Hermine Braunsteiner is one person who would very much have preferred obscurity and erasure. Marlene Kadar investigates the most unsavoury of our subjects, a National Socialist overseer who made her way from the Nazi prison camps to the safety of postwar Canada and the United States, even after having been convicted of war crimes in Europe. Kadar’s careful tracking of this fractured history is a model of scholarly research and a fierce grappling with the values, beliefs, and ideologies that inhabit, and perhaps inhibit, our memories, particularly those we and they might like most to forget. The essay becomes a meditation on our reaching after elusive truths.
In contrast to the brutal narrative of Hermine Braunsteiner, Natalie Robinson’s subject shows exemplary imagination and courage, even in the face of a frustrating postwar aftermath as she is refused the right to reclaim her paintings. Robinson provides a multi-tiered examination of Dina Gottliebova-Babbitt’s use of her art to save herself and her mother under Josef Mengele’s authority in Auschwitz. Robinson examines conflicting rights of ownership as the proprietors of historical memory battle for possession of the artwork. Crucial questions of property rights that inflect all participants in history making and telling resurface here.
As principal curator of documentary photography in the Prints and Photographs Division of the Library of Congress, Beverly Brannan is acutely aware of the responsibilities of those who hold public memory in trust. Brannan’s focus on American women photographers and photojournalists makes a great contribution to the preservation of women’s work in World War II. Women journalists, artists, and photographers on the Allied side were said to have an alibi to go everywhere and do everything. Her essay presents the artists and shows us her own ongoing labour to recover and preserve, and even recreate, the work of women artists of the past. This essay offers a tantalizing invitation to scholars—the not-perfectly-raw material of the archive is ready for the next generation of workers.
Tanya Schaap, an active member of that generation, reads official Canadian war artist Molly Bobak’s art and her wartime diary—a parodic account of the absurdities of military life for women—as a challenge to the public image of women in the military. Bobak’s work as an artist focused on Canadian servicewomen actively engaging in their jobs. Linking the diary and the paintings, Schaap analyzes the contradictions servicewomen faced during the war years and gives us insight into the everydayness of women’s lives. Her analysis of how gender was understood and articulated by servicewomen is an introduction to an unusual Canadian artist. Molly Bobak died at the age of ninety-one, just as this collection was being prepared for publication.

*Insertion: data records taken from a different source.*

Formula, Space group, Method, Real part ε_1 of the complex permittivity for 633 nm light
Ti2Au2BN, "P-3m1, no. 164", ML-r2SCAN, -1.9
Hf4Zn5FeNi24Ag2, R3, ML-r2SCAN, -9.0
Ga6Cu20Ni3Pt4, "P4/mmm, no. 123", ML-r2SCAN, -10.8
Nb6RhIn, Pm-3, ML-r2SCAN, -11.5
Al8PdPt3Rh4, "P4/mmm, no. 123", ML-r2SCAN, -3.7
Cr4PdMg2Al, "R-3m, no. 166", ML-r2SCAN, 4.2
CaAu2Al9, I41/amd, ML-r2SCAN, -21.3
LaPd3B, "P4mm, no. 99", ML-r2SCAN, 1.6
CaLa2Al2, "Cmmm, no. 65", ML-r2SCAN, -3.2
Mg3YAg2, "Pmc2_1, no. 26", ML-r2SCAN, -13.5
Ta2CN, "P-6m2, no. 187", ML-r2SCAN, 8.3
SrBa10In, "Pmmm, no. 47", ML-r2SCAN, -5.8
Estimates, from a fitted model

Columns: ML-estimated thermal conductivity [W m⁻¹ K⁻¹]; ML-estimated Debye temperature Θ_D [K]
Na2Hf0.06Sn0.94S3: 1.18, 230
BaFe1.86Co0.14As2: 2.13, 298
Sn2Ni: 52, 243
MgCF3: 4.33, 518
Tl2Cr6As2PbS15: 0.99, 268
Ta0.9Al0.1P: 9.1, 421
Co2RuSe4: 2.11, 279
Ca2AsBr: 2.48, 278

body-centered tetragonal In(101)/zinc-blende AlSb(110) contact / ML-r2SCAN+rVV10 with HSE06 band edges (remark: this method failed a lab check) / hole Schottky barrier 0.49 eV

Estimates, from a fitted model

For each compound: ML-estimated band-gap energy [electron-volts]; ML-estimated shear modulus [GPa]; ML-estimated heat of formation [eV/atom]; ML-estimated coefficient of linear thermal expansion [10⁻⁶ K⁻¹]
Cs4SbH3Se7 is 1.89 5.5 -0.72 29
tetragonal Cu1.97Ag0.08Mn0.98Sn0.99Se4 (I-42m) is 1.21 20 -0.46 8.0
Ba3N2 is 0.82 14 -0.67 16
Ce2SCl2O11 is 3.76 16 -1.81 19
CeWSe4 is 0.82 24 -1.10 12
PrMgAsO is 1.95 49 -2.23 12
ZnGeGaN2.97C0.03 is 3.07 100 -0.49 4.7
Gd1.3Eu0.7O3 is 3.98 61 -3.68 8
Mg4B2N4O is 4.44 48 -1.47 7.7
RbEr2Li3Se5 is 2.37 23 -1.75 19
orthorhombic La0.15I0.85 (Cmce) is 1.95 5.6 -0.99 33
orthorhombic Ba0.9Cs0.1Fe2Se3 (Cmcm) is 0.33 14 -1.00 17
Ti1.9Si0.1O3 is 0.43 80 -3.15 10
As2Pd2.2Sn0.8S8 is 1.58 14 -0.32 15
Y(AgSe)3 is 1.11 20 -0.84 15
cubic V1.99P0.01Sn2O7 (Fd-3m) is 1.74 90 -2.23 7.2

## Tl2PdF6 (space group Fm-3m), (111) surface, from the bulk band edges
ML-HSE06 results
ionization energy: 8.46 eV

## Pt$_{3}$Sn(111) coating on BeAl$_{2}$O$_{4}$(101)
ML-r²SCAN+rVV10 with HSE06 band edges results
φ$_{Bn}$: 5.13 eV

## Li(110) coating on Zr-terminated Zr$_{2}$SnC(0001)
ML-r²SCAN+rVV10 results
remark: this method failed a lab check
W$_{sep}$: 2.09 J/m^2

## monoclinic InCd2Cs2BTe6 (space group C2)
ML-r²SCAN results
isotopically pure average lattice thermal conductivity at 300 K (r2SCAN, BTE): 0.270 W/mK

## tetragonal ThCo$_{2}$Si$_{2}$ (space group P4/nmm), (112) slab
an ML model of the study of adsorption in HSE06+D4 (starting from r²SCAN's structures) results
ΔE$_{ads}$ of Cl (HSE06-D4): -2.25 eV

## rhombohedral Pu$_{4}$HfO$_{10}$ (space group R$\bar{3}$m)
ML-r²SCAN results
formation energy per atom: -3.63 eV atom⁻¹

## Mg2CuIn (space group P4/mmm), (111) surface
ML-r²SCAN results
surface energy: 0.69 J/m^2

## monoclinic ScTaO$_{4}$ (space group P2/c), Ni in an interstitial position, in the growth limit that most favours this defect
ML-r²SCAN with HSE06 band edges results
remark: further charges may be stable
energy of defect formation with the Fermi level at the gap centre: 0.97 eV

James Stone also brings attention to gender representation in images, examining the film portrayal of Dutchwomen as resistance fighters. Stone marks the powerful role women played in the Resistance and notes that the propaganda functions of such films seem less significant than their challenge to conventional views of women. Like other contributors here, Stone introduces us to little-known aspects of women’s experiences in the war, layers the history with an understanding of how it is shaped by representation, and demonstrates that the most obvious story (in this case, making propaganda) may not be the most important one.
We conclude the volume with Catherine Speck’s essay on Australian war artist Stella Bowen. Speck examines Bowen’s haunting paintings, contextualizing the artist’s work in historical and aesthetic terms and focusing on the difficulties women war artists face. Speck invites us to see the psychological power of these paintings, and addresses the effects on both artist and viewer. Seeing these quiet paintings of young men and women, some of them dead before the work was complete, through the eyes of a commonwealth artist helps us frame our understanding of memory’s work. By placing her subject’s work in context with such precision, Speck suggests we might see in Bowen a statement about how war itself is irrational.
It is with pride and humility that we present the work of these scholars. Many of them create crossover generic projects (exhibitions, theatre performances, archival websites); several reposition life-writing materials; others use diverse, often individually articulated analytic strategies like seeing camouflage as miasma or opportunity; and all, reaching into the unworked places of art, history, and memory, might be seen as pioneers at the crossroads of the present, going in at least two directions—the past and the future. It has been said that history happens to people while they are living their lives. Our contributors are bringing those lives into a context the subjects did not have. In doing this work, they invite us to imagine ourselves differently into the future.
NOTE
1 Leigh Gilmore’s important study brought our attention to the concept of limit cases in life writing. See Gilmore’s The Limits of Autobiography: Trauma and Testimony (Ithaca, NY: Cornell University Press, 2001).
WORK CITED
Terdiman, Richard. 1993. Present Past: Modernity and the Memory Crisis. Ithaca, NY: Cornell University Press.
PROLOGUE
THINGS GONE ASTRAY
The Work of the Archive
Marlene Kadar
When we think of archives, we usually think about large buildings with regulations and professional staff that sort, protect, and distribute collections of unpublished documents and accounts for researchers to read, think about, and interpret. Certainly, anyone who has read Jacques Derrida’s Archive Fever: A Freudian Impression assumes that the archive is global and illuminating on many levels, but that in its essence it speaks to us about life writing in its most poignant position: as death writing, as my colleague Ian Balfour used to jest ten years ago. (Death writing appears more commonplace as an autobiographical genre now.) Derrida uses Freudian concepts to argue that the archive is the seat of writings that yearn towards that moment of death and dying that we all approach and think about, whether with resolve or panic, or some other emotion or faith altogether.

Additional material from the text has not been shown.